JACKSONVILLE, Fla. - Among the Duval County Public Schools is a high school named Nathan Bedford Forrest High School. The school opened its doors in 1959 when racial segregation was law of the land here. United Daughters of the Confederacy had suggested the name. Forrest H.S. is now a modern day public institution where a large number of African American students attend.
Forrest, a Tennessee native, was a founder of and the first grand wizard of the Ku Klux Klan. He was a Confederate general, a slave owner and trader. Some sources proclaim he later distanced himself from the racist KKK. Regardless, a group of progressives here have launched a campaign to change the name of the school.
The Jacksonville Progressive Coalition and activist Lance Stoll have attempted before to get the school district to change the name. In 2007, they lost in a 5-to-2 school board vote.
But that hasn't dissuaded Stoll from trying again. After reading a statement by Duval County Public Schools Superintendent Dr. Nikolai Vitti saying he was willing to change the name of the high school, Stoll wrote a response, which was published. He emailed the superintendent, whose office responded saying Vitti requests petitions from the local community to make it happen.
A petition on change.org started by Omotayo Richmond, entitled "Duval Public Schools: No More KKK Schools," has more than 84,000 signatures. But the superintendent says that's not community-based, according to a report in the Washington Post. So petitions can be signed in person on Saturdays at the Riverside Arts Market.
But changing the name of the high school is only one step in deconstruction of the South's racial oppression. Numerous homages to Confederate generals and the Rebel army still loom large through Florida and all southern states. Streets named after Stonewall (after Confederate General Stonewall Jackson) or the crumbling, neglected park in historic Springfield off Main Street, named "Confederate Park," are just a few examples. Both landmarks are in predominately low-income areas that have racially diverse populations.

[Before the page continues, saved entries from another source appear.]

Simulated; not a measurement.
{"material": "amorphous Sn₄₀In₃₆Si₂₄ oxide", "nominal_atomic_percent": {"In": 12.77, "O": 64.54, "Si": 8.51, "Sn": 14.18}, "how_its_cells_were_made": "The learned potential PET-MAD-S 1.6 cooled 6 melts of about 99 atoms (starting temperature 3500 to 4300 K) at 77 to 95 K/ps, with its pressure corrected to DFT's, to 45% of their starting temperature, and then to 300 K in a few ps. VASP, in r²SCAN+rVV10 without spin, then relaxed each glass's atoms and volume at 0 K. Springs kept the hot anions from pairing. So fast a quench leaves more disorder than a real glass has, and the composition may really crystallise or unmix.", "cell": "Number 3 of 6. One cell's values scatter about the glass's.", "atoms_in_the_cell": {"In": 14, "O": 65, "Si": 8, "Sn": 14}, "structure": {"method": "A learned potential's quench, last relaxed in r²SCAN+rVV10 by our DFT code.", "cubic_cell_side_angstrom": 10.88, "positions_angstrom": {"In": [[4.73, 3.43, 2.66], [1.11, 0.0, 3.27], [4.53, 8.85, 5.53], [5.14, 1.16, 10.85], [7.81, 7.24, 10.32], [0.58, 7.36, 8.71], [4.77, 4.28, 9.95], [10.57, 5.71, 5.37], [8.51, 2.04, 2.12], [3.33, 2.51, 5.42], [5.57, 9.28, 8.82], [9.91, 4.03, 10.61], [5.2, 6.01, 4.46], [8.13, 8.05, 4.97]], "O": [[8.57, 4.03, 1.36], [5.31, 10.57, 1.43], [7.35, 2.36, 6.84], [3.95, 10.5, 9.78], [2.77, 3.54, 9.91], [7.08, 6.7, 1.47], [8.49, 3.68, 9.1], [9.26, 6.72, 4.0], [10.33, 9.06, 7.94], [0.18, 8.91, 3.19], [4.92, 3.91, 4.79], [1.02, 8.69, 10.34], [8.7, 7.25, 6.94], [6.41, 0.31, 5.48], [1.75, 7.19, 1.98], [4.08, 2.77, 0.77], [5.07, 6.11, 10.77], [3.53, 7.24, 4.8], [2.2, 9.7, 4.86], [2.06, 8.74, 7.81], [2.04, 6.13, 9.36], [9.01, 8.66, 0.65], [10.2, 6.29, 1.55], [10.28, 1.52, 3.17], [8.8, 4.63, 6.09], [2.7, 9.88, 2.11], [8.26, 9.66, 6.31], [0.9, 4.23, 0.58], [0.15, 10.59, 1.27], [4.4, 5.09, 8.08], [1.42, 5.78, 4.2], [10.39, 10.75, 5.31], [2.64, 4.04, 2.15], [5.24, 7.64, 7.54], [9.53, 6.18, 9.66], [10.3, 2.42, 5.78], [7.39, 0.72, 10.65], [7.75, 10.7, 2.69], [4.26, 1.62, 3.71], [10.57, 4.06, 3.67], [9.85, 1.91, 0.35], [7.12, 4.85, 3.74], [4.89, 5.54, 2.44], [9.32, 1.03, 7.86], [1.65, 1.79, 0.94], [0.48, 7.75, 5.66], [6.38, 2.14, 2.08], [1.91, 3.23, 6.86], [6.2, 7.83, 4.64], [5.92, 2.63, 9.6], [7.85, 2.08, 4.32], [1.58, 2.0, 4.28], [4.56, 10.16, 7.04], [6.45, 0.33, 8.17], [0.06, 5.59, 7.45], [6.27, 8.68, 10.74], [4.86, 9.87, 3.7], [1.56, 0.38, 7.34], [6.27, 5.51, 6.3], [4.6, 1.9, 6.87], [7.8, 8.84, 8.83], [0.25, 3.34, 8.92], [4.66, 8.01, 1.85], [0.73, 0.66, 9.7], [6.94, 5.92, 8.74]], "Si": [[8.78, 8.77, 7.59], [5.63, 6.07, 7.7], [0.33, 1.02, 0.36], [0.05, 2.56, 4.24], [5.51, 0.62, 6.84], [5.38, 6.64, 1.36], [2.36, 3.25, 0.66], [4.25, 9.53, 2.21]], "Sn": [[8.67, 0.89, 5.84], [1.03, 5.29, 2.3], [6.01, 0.68, 3.49], [8.49, 5.63, 2.51], [7.65, 1.87, 8.86], [1.74, 7.8, 4.01], [8.81, 5.35, 7.93], [0.81, 9.61, 6.36], [0.32, 1.9, 7.6], [7.47, 9.94, 0.86], [2.08, 10.14, 9.23], [7.07, 3.76, 5.42], [1.83, 4.52, 8.37], [0.13, 8.43, 1.25]]}}, "density": {"method": "The volume that VASP's r²SCAN+rVV10 gave after the learned potential's quench.", "known_error": "It was 4% from the measured density (root mean square) in 45 oxide glasses and dense films.", "g_per_cm3": 5.85}, "thermal_conductivity": {"method": "Calculated by the harmonic theory of Allen and Feldman, in r²SCAN+rVV10 without spin, by our plane-wave PAW DFT code. That relaxed the cell's atoms again at its volume, to 0.003 eV/Å, and found its force constants by perturbation theory, at 500 eV and Γ. They were interpolated to 4×4×4 wavevectors, with the long-ranged forces of the Born charges. A mode's diffusivity sums its couplings to the others by the heat flux, and we gave that sum's delta function a Gaussian's standard deviation of 1.2 meV, which is four spacings of the lower half of the modes. The modes have Bose–Einstein statistics, and the structure is frozen at every temperature. Anharmonicity, the long free paths of sound waves, any electrons' heat and a film's interfaces are left out.", "known_error": "It usually reads low, and it failed its check on films. For about 55 bulk oxide glasses at room temperature, it gave a median 0.8 of the measured value, and 0.65 to 1.1 for eight in ten. About a quarter of those were measured as diffusivities, which we multiplied by our own heat capacities. For 19 oxide and nitride films the median was 0.8 too, but that range was 0.5 to 1.6, and it predicted the changes between one laboratory's films no better than assuming none. In–Zn and In–Ga–Zn oxides read 0.45 to 0.75, and no oxide of Hf or Zr could be checked. Other temperatures are nearly unchecked, and the cold values can be much lower still, as Si₃N₄'s was at 100 K.", "at_300_k_w_per_m_k": 0.671, "along_x_y_and_z_at_300_k_w_per_m_k": [0.623, 0.683, 0.708], "by_temperature_w_per_m_k": {"100 K": 0.369, "150 K": 0.49, "200 K": 0.573, "250 K": 0.63, "300 K": 0.671, "400 K": 0.722, "500 K": 0.75, "600 K": 0.767}}, "dielectric_response": {"method": "Perturbation theory in r²SCAN+rVV10 by our DFT code, on a shifted 2×2×2 mesh, with the ions' part from the harmonic modes at Γ. One soft mode can dominate that part in a cell.", "known_error": "These weren't themselves checked against measurements. In 356 oxide cells both constants were a median 2% above those of a method in VASP, whose static constant erred by about 25% against measured oxides. That one was 1.6 to 1.8 times too high for five of nine films with much La or Zr, and only 0.4 to 0.6 of the four highest measured constants, those of Nb₂O₅, SrTa₂O₆, LaLuO₃ and a bismuth borate.", "electronic_dielectric_constant": 3.86, "static_dielectric_constant": 13.6, "mean_born_charges_e": {"In": 3.33, "O": -1.99, "Si": 3.36, "Sn": 3.99}}, "run_times": ["r²SCAN+rVV10 relaxation, perturbation theory with a field and Allen–Feldman sums in our DFT code (101 atoms): 658 s on 16 vCPUs (AMD EPYC)."]}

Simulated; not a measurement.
{"formula": "Li3Pt2As", "space_group": "I4_1/amd", "property": "Bader charges", "method": {"name": "r²SCAN, with Bader's analysis of the density", "program": "our DFT code", "known_error": "In our tests on over 100 crystals, our DFT code's and VASP's mean charges of an element differed by 0.01 e in the median, and by about 0.3 e at most, in perchlorates, where our DFT code's match a calculation with all the electrons."}, "notes": ["A Bader charge is not an oxidation state: in a salt it's usually smaller, and in an alloy it also counts how the atoms share the space.", "Our own script averages the atoms' charges, and gives any maximum of the density on a bond between two like atoms of a non-metal or metalloid to those atoms.", "Electrons between the atoms, as in an electride, count as an atom's unless the density has a maximum there.", "The values leave out spin–orbit coupling."], "values": {"mean_charges_e": {"Li": 0.86, "Pt": -1.05, "As": -0.47}, "mean_basin_volumes_Å3": {"Li": 3.1, "Pt": 25.4, "As": 20.7}}, "structure": {"origin_choice": 2, "cell": {"a": 3.917, "c": 21.072}, "sites": [["Li", "4a", 0, 0.75, 0.125], ["Li", "8e", 0, 0.25, 0.0401], ["Pt", "8e", 0, 0.25, 0.2046], ["As", "4b", 0, 0.25, 0.375]], "relaxed_in": "r²SCAN", "starting_structure": "a guess, made by putting other elements into another crystal's structure, and relaxing or resizing it with learned potentials"}, "ground_state": {"method": "r²SCAN", "program": "our DFT code", "energy_above_hull_meV_per_atom": 0, "magnetic_order": "none"}, "run_times": {"this_property": ["Our DFT code, r²SCAN single point with Bader charges (12 atoms, 675 k-points): 10 s on 4 vCPUs (AMD EPYC)."]}}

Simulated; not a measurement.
{"formula": "Sb2Te2S", "space_group": "R-3m", "property": "effective masses", "method": {"name": "r²SCAN+rVV10 without spin–orbit coupling or phonons, as the bare bands' conductivity masses, averaged over each edge's carriers at 300 K", "program": "The DFT code and BoltzTraP2 26.3.1", "known_error": "In our tests on two lead chalcogenides, of whose gaps spin–orbit coupling takes much, masses without it were about four times the measured ones or more."}, "notes": ["A carrier's mass is the harmonic mean over directions.", "The distance to the next band is the least at one k-point, among the states within 0.1 eV of the edge.", "A density-of-states mass gives the effective density of states at 300 K, and can lie under the conductivity mass where a band isn't parabolic.", "The remaining notes are on the crystal's structure and ground state.", "Without spin–orbit coupling, a narrow gap in r²SCAN+rVV10 of a compound of Sb, Te, Hg or Tl can be too wide as well as too narrow.", "With spin–orbit coupling a gap in r²SCAN+rVV10 is usually too narrow, so it needn't be nearer the real one than the gap without."], "caution": "Some of these results are doubtful; see the notes after them.", "values": {"electron_mass_mₑ": 0.12, "electron_masses_by_direction_mₑ": {"in the ab plane": 0.11, "along c": 0.14}, "electron_density_of_states_mass_mₑ": 0.11, "effective_density_of_conduction_states_at_300_K_per_cm3": 8.8e+17, "conduction_bottom_at": "Γ", "distance_to_the_next_conduction_band_eV": 0.37, "hole_mass_mₑ": 0.16, "hole_masses_by_direction_mₑ": {"in the ab plane": 0.17, "along c": 0.13}, "hole_density_of_states_mass_mₑ": 0.14, "effective_density_of_valence_states_at_300_K_per_cm3": 1.3e+18, "valence_top_at": "Γ", "distance_to_the_next_valence_band_eV": 1.26}, "structure": {"cell": {"a": 4.156, "c": 30.057}, "sites": [["Sb", "6c", 0, 0, 0.3887], ["Te", "6c", 0, 0, 0.22], ["S", "3a", 0, 0, 0]], "relaxed_in": "r²SCAN+rVV10", "starting_structure": "a calculated one from the Alexandria database"}, "ground_state": {"method": "r²SCAN+rVV10", "program": "dft", "energy_above_hull_meV_per_atom": 2, "magnetic_order": "none"}, "notes_on_the_results": {"notes": ["Spin–orbit coupling, which is left out, takes much of HSE06's gap, so the real masses may be far from these, and even several times lighter.", "Spin–orbit coupling may invert these bands, which would make these masses false."]}, "run_times": {"this_property": ["r²SCAN+rVV10 single point with band energies, 3 runs (5 atoms, 169 k-points): from 7 s (bands at 49 k-points) to 15 s (bands at 179 k-points) on 4 vCPUs (AMD EPYC), summing to 32 s.", "r²SCAN+rVV10 single point with band energies, 3 runs (5 atoms, 169 k-points): from 6 s (bands at 217 k-points) to 10 s (bands at 320 k-points) on 16 vCPUs, summing to 22 s.", "BoltzTraP2, band interpolation and Boltzmann transport (5 atoms, 4 bands, 509 irreducible k-points): 29 s on 4 vCPUs (AMD EPYC).", "Together these used 9.9 vCPU-minutes."]}}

The Klan is still a fully functioning organization, as are several "white power" groups in the South and spread through the United States. The Klan may claim it's nonviolent, but that will not change the heritage of racial prejudice and bigotry, which divides society. The Southern Poverty Law Center says three chapters of the KKK are still active in Florida.
Old habits die hard, and it's no surprise there is minor resistance from some white residents that claim their "heritage" is being erased.
Although many are motivated to change this "heritage" for social justice reasons, Vitti advocates a name change in hopes of attracting more business and commerce to Jacksonville. He told WJXT, "One thing I've been talking a lot about is the need to modernize Jacksonville. If we want folks to come here, whether it's business, it's high level employees to Jacksonville, names of schools, names of parks, it all matters. "
Progressives say the true symbolism behind the name change is that of social justice, a solid stepping stone for the South to "rise again," this time united beyond the strangle hold of oppression based on gender, race, and class.